Hallo Lesser Kestrels..Goodbye Cranes
On Saturday 18th February I saw the first Lesser Kestrels of the year. Two of these compact little falcons were gliding over the main square of Trujillo, wheeling over the roof tops of the medieval quarter. Later that same day there were others coming to land on the tiled roof of the Bull Ring on the outskirts of the town, where last year no fewer than 27 pairs nested. Standing to the west of the building in the afternoon, the sinking sun behind one, this is a splendid way to end a day in spring and summer, watching the Lesser Kestrels returning from their foraging trips to the plains, circling, landing, giving their distinctive soft chattering call and tucking themselves into the spaces between loose tiles. A few days later, more birds had arrived and we watched a particularly amorous pair copulate three times during about fifteen minutes, the male making a distinctive thin high-pitched call. This was a particularly fine looking male too, with its peach-coloured underparts, with just a few dark spots on the flanks, dove grey hood, brick red back and wing coverts, with the greater coverts grey, showing as a broad band between the reddish forewing and dark flight feathers, a feature never shown in the Common Kestrel. Our Lesser Kestrels had spent the winter in West Africa, where they meet in huge winter roosts.
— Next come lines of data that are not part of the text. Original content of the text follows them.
Estimates, from a fitted model

# ML-estimated melting point [K]
CaCl3F11: 280
RbPd: 810
RbAlCl4 (Pnma): 540
VSiPd: 1700
K2CdI4: 680
Sr2CdSb2: 1300
Tl9Te6In: 820
AgAsF6: 450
# Approximate values from a learned model for materials that may not exist (not first-principles results)

Mo8Si15 (space group I4/mmm), neutral Mo vacancy, Mo-rich by ML-r²SCAN → ΔEf 3.1 eV
β-(Al0.75Ga0.25)2O3/β-AlIn0.25Ga0.75O3 heterojunction on a (010) β-Al1.25In0.25Ga0.5O3 substrate by an ML model of a dielectric-dependent hybrid with spin–orbit coupling (remark: this method failed a lab check) → ΔEc (second layer relative to the first layer) -0.9 eV
CaSe2 (space group C2/c) by ML-r2SCAN+rVV10 → electron band mass 0.23 m0
a-Ca-Sc-Zr-O (cation ratio Ca:Sc:Zr = 52:39:9) by ML-r2SCAN+rVV10 (remark: a learned potential made the glass) → E 96 GPa
Fe3Cr15Cs2Se6S20 (space group P-4m2) by ML-r²SCAN → incompressibility 51 GPa
Cd3ZnTe4 (space group P-43m), interstitial Te by ML-HSE06 (remark: further charges may be stable) → trap level Et − Ev (+1/0) 0.3 eV
Hg4Cd6Be2Mg3Te15 (space group P6_3/mmc) by ML-r²SCAN → εs 13
AgDyCa2PF5 (space group P-1) by ML-r²SCAN → formation energy from the elements -3.3 eV/atom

* monoclinic PdGeO₄ (space group C2/m), arsenic-for-germanium substitution: ML-r2SCAN+rVV10 with HSE06 band edges (remark: further charges may be stable) ε(0/+) − E_v 2.22 eV
* monoclinic SbVSe₄ (space group C2/m): ML-r2SCAN+rVV10 intraband plasma frequency 1.32 eV
* triclinic C₁₁H₈AgN₃O₃S (space group P1̄): ML-r2SCAN+rVV10 hole effective mass m_p* 7.8 m0
* monoclinic Ca₁₁Fe₁₄O₃₂ (space group C2), vacant iron site: ML-r2SCAN with HSE06 band edges (remark: further charges may be stable) ε(-/0) − E_v 1.11 eV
Compound & Symmetry & Functional & Highest plasma frequency [eV] \\
\hline
Bi₂Ta₂Mg₃N₄ & P6₃mc & ML-DFT (r2SCAN) & 5.8 \\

* CsH(110) [Fm-3m] on an AlSb(110) [F-43m] substrate: ML-r2SCAN+rVV10 with HSE06 band edges hole barrier from CsH into AlSb -1.71 eV
* Fd-3m Ge(110) on Pm-3m KMgF3(110), fit 2: ML-r2SCAN+rVV10 with HSE06 band edges hole barrier from Ge into KMgF3 6.66 eV
* Rb2S(110) [Fm-3m] on a BP(110) [F-43m] substrate: ML-r2SCAN+rVV10 with HSE06 band edges hole barrier from Rb2S into BP -0.95 eV
* Fm-3m LiCl(100) on I-4 InPS4(100): ML-r2SCAN+rVV10 with HSE06 band edges hole barrier from LiCl into InPS4 -0.37 eV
| Crystal | Method | Remark | Result |
|---|---|---|---|
| a-Si0.9Ge0.1O1.71N0.19–4H-SiC interface | ML-r²SCAN with hybrid band edges | a learned potential made the glass; this method failed a lab check | conduction band offset (Si0.9Ge0.1O1.71N0.19 relative to 4H-SiC) 2.42 eV |
| a-Si0.6Al0.4O1.8–GaSb interface | ML-r²SCAN with hybrid band edges | a learned potential made the glass; this method failed a lab check | conduction band offset (Si0.6Al0.4O1.8 relative to GaSb) 3.58 eV |
| a-Zr0.9Ta0.1O2.05–ML WSe2 interface | ML-r²SCAN with hybrid band edges | a learned potential made the glass; this method failed a lab check | conduction band offset (Zr0.9Ta0.1O2.05 relative to WSe2) 0.95 eV |
| a-Si0.6Al0.4O1.31N0.33–ML MoS2 interface | ML-r²SCAN with hybrid band edges | a learned potential made the glass; this method failed a lab check | conduction band offset (Si0.6Al0.4O1.31N0.33 relative to MoS2) 2.49 eV |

ML estimates for materials that may not exist (not calculations).

Calculations on Li2ThS3 (C2/m) with ML-r²SCAN+rVV10 yield a hole mass of 1.65 m0. Calculations on a dilute Al dopant in manganese (I-43m) with ML-r²SCAN yield an enthalpy of solution from the pure element of -0.81 eV.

At the ML-DFT-r2SCAN level, Ru2Si/ZnSe (110) shows an interfacial energy σ of 1.41 J m-2.
At the ML-DFT-r2SCAN level, ZrRu2/AlP (001) shows an interfacial energy σ of 0.39 J m-2.
According to ML-DFT-r2SCAN, ZrVSi on Si(001) has an interfacial energy σ of 0.81 J m-2.
According to ML-DFT-r2SCAN, Fe3Si/Si (110), with In segregated at the interface has an interfacial energy σ of 1.96 J m-2.
According to ML-DFT-r2SCAN, PtGe/N-terminated diamond (110) has an interfacial energy σ of 5.07 J m-2.
At the ML-DFT-r2SCAN level, ScPd2Ga/InAlAs2 (110) shows an interfacial energy σ of 0.39 J m-2.
According to ML-DFT-r2SCAN, FeAl/3C-SiC (001) has an interfacial energy σ of 2.05 J m-2.
According to ML-DFT-r2SCAN, Cu2Sb on CdS(10-10) has an interfacial energy σ of 0.54 J m-2.
According to ML-DFT-r2SCAN, Re2P/Cd2SeTe (110) has an interfacial energy σ of 1.52 J m-2.
At the ML-DFT-r2SCAN level, CoSi on β-Ga2O3(010) shows an interfacial energy σ of 1.94 J m-2.
At the ML-DFT-r2SCAN level, Re/Si (001), with Al segregated at the interface shows an interfacial energy σ of 0.96 J m-2.
At the ML-DFT-r2SCAN level, ZrSi/H-terminated diamond (111) shows an interfacial energy σ of 0.91 J m-2.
The room-temperature ML-estimated highest optical mode frequency of Zn(HSe)2 is 2184 cm⁻¹.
Estimates, from a fitted model

# ML-estimated volume per atom [Å³]; ML-estimated heat conductivity [W m⁻¹ K⁻¹]; ML-estimated compression modulus [GPa]
RbPrGeS4 (P21/c): 26.9 0.99 25.4
S0.4Sc0.6: 19.20 14.7 93
Ag9Ga3In2Sb8: 22.8 17.7 64
CsSrLiF6: 16.35 1.22 27.9
AgGa0.96In0.04Se2: 24.5 0.87 52
Co2O18P6Zn: 11.76 3.07 66
HfTaSi: 17.24 22.0 173
Ga1.83Fe0.17O3: 10.58 7.0 198
LaSiTi: 22.8 3.24 65
Sr2CoGe1.7Sn0.3O7: 14.81 2.00 92
KCdInS3: 26.9 1.61 28.1
Cl2F6Se3: 19.37 1.11 11.2
CHf3K (#63): 21.6 16.1 76
Li4NBr: 14.12 2.35 38.2
Co2Cr5O15Pb2: 12.76 2.34 67
CsMnAsSe3: 31.5 0.80 17.7
Mn3Cu0.35Ga0.65N0.91: 11.89 6.9 136
Ho9InW2O9: 16.38 2.38 133
SrNb2As2H8O14: 11.28 1.21 41.2
H10N2O14Rb2Te: 11.54 0.89 19.9
ScSn4Rh3: 18.58 16.1 128
C12H20K8N2Zn3O2: 13.31 1.28 16.0
Cl2LiNa2O9Ti: 12.85 1.37 33.2
Sr3Sn1.18Bi1.82Se8: 28.5 0.453 41.5
YMo2NO8: 14.88 1.88 59
MnH4CNO (#61): 9.49 2.17 24.3
LiLu3P6S20: 23.2 1.76 25.5
HfMo1.2Ta0.8: 18.51 25.5 185
In2Sb: 27.0 25.6 43.7
C10Br8ClMnN2S: 23.1 1.59 11.2
Nd3BMo6: 19.02 10.0 135
ScNbCo2Sb2 (Pmn21): 17.87 9.0 134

{"compound": "Ta-Cu-Zn compound Ta6Cu8Zn15", "space_group": "Fm-3m, #225", "method": "ML-r²SCAN", "electronic DOS at the Fermi energy [per eV per atom]": 0.325}
{"compound": "Bi-V-Ir compound BiV5Ir2", "space_group": "P-4m2, #115", "method": "ML-r²SCAN", "electronic DOS at the Fermi energy [per eV per atom]": 0.621}
{"compound": "La7YHo2Ag2S4", "space_group": "P4/nmm", "method": "ML-r²SCAN+rVV10", "electronic DOS at the Fermi energy [per eV per atom]": 0.74}
{"compound": "Ba3Mg4ZnNiSn6", "space_group": "P4/mmm", "method": "ML-r²SCAN", "electronic DOS at the Fermi energy [per eV per atom]": 0.333}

Estimates, from a fitted model

# ML-estimated static dielectric constant; ML-estimated formation enthalpy [eV/atom]; ML-estimated room-temperature thermal conductivity [W/(m K)]; ML-estimated Debye temperature Θ_D [K]
Na8Co2TeSO12 | 8.0 -1.84 1.71 400
Al2TlPS6 | 10.6 -0.87 1.01 240
Ag2SiTeO6 | 10.0 -1.44 1.93 320
Ba0.2Ca0.8S | 10.5 -2.44 4.93 370
GaCO3 | 8.9 -1.77 5.4 560
Li6AgSbO6 | 11.5 -1.88 1.95 510
NaPd2BiO6 | 18.5 -0.92 3.58 350
MnMoF6 | 5.8 -2.75 2.60 290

The return trip is done in four or five days, meaning that in all probability the birds that were flying over the town that Saturday had started the week in Senegal.
So the signs of spring are appearing, although since we are apparently suffering the worst winter drought in seventy years, the landscape is looking more like early autumn. The dominant colour of plains should be emerald green at this time of year, instead it is grey, looking very sad indeed. Indeed, in many respects the autumn colours are more attractive, more golden, burnished yellow, reflecting the fruits of spring and summer. At the moment we are presented with fields that look withered and tired, almost as if they have given up.
It was out on the plains to the south of us on 19th February, the day after our first Lesser Kestrels, that I was out again with the group from Honeyguide holidays. The theme of this year’s holiday was the Cranes and we had seen hundreds feeding on the rice fields a few days earlier. The visit to the plains was in search of other birds and we stopped late morning on an area of higher ground because I had just spotted some Great Bustards. We stood on the side of the road, enjoying wonderful all-round vision, across a seemingly vast panorama, scanning and finding more Great Bustards. Green-striped White and Western Dappled White butterflies were on the wing. Suddenly we picked up the bugling calls of Cranes and there to the west, not far from where we stood, a party of about a hundred Cranes circled in a rather untidy fashion, slowly gaining height on a thermal. They called continuously and loudly. After several minutes they achieved a better defined group and headed in a loose skein on a north-east bearing. We watched them into the distance, the mountains ahead of them, as their group broke-up again and they circled on another thermal, so repeating the procedure, rising, regrouping and heading off again, still north-east, until they disappeared from view. By now another group was calling and had also found the original thermal and was circling as they rose. They too then headed off north-west in a skein. As we looked southwards, the sight was extraordinary. There were groups and group of circling, calling Cranes and lines and lines of Cranes, and all heading in our direction.
These were birds on the move, a mass exodus, synchronised. For what must have been more than an hour we stood there, picking up distant groups, watching them approach, find their thermal and then continue, all in the same direction. As we stood, other calls entered the soundscape as two skeins of Grey Lag Geese also passed overhead. Their formations were far more professional, neat V-shaped structures. They did not stop to soar on thermals, just continued flapping, single-mindedly and, interestingly, on a different bearing: due north.
But it was the Cranes which had us rooted to the spot. We had seen Cranes everyday, close views of family groups and large foraging flocks, but nothing compared with the experience, indeed the emotion, of seeing these birds at the start of their spring migration, taking a well-known route, across to north-east Spain, over the Pyrenees, across France, Germany and then many congregating in southern Sweden, and watched by peoples throughout their journey. This was not a local movement between feeding areas, it was a departure. It was our chance to bid farewell to these wondrous birds that had been so much part of our landscape all winter. We all stood in silence and awe, our throats dry and tight with the quiet realisation that we were witnessing something that we would remember for the rest of our lives.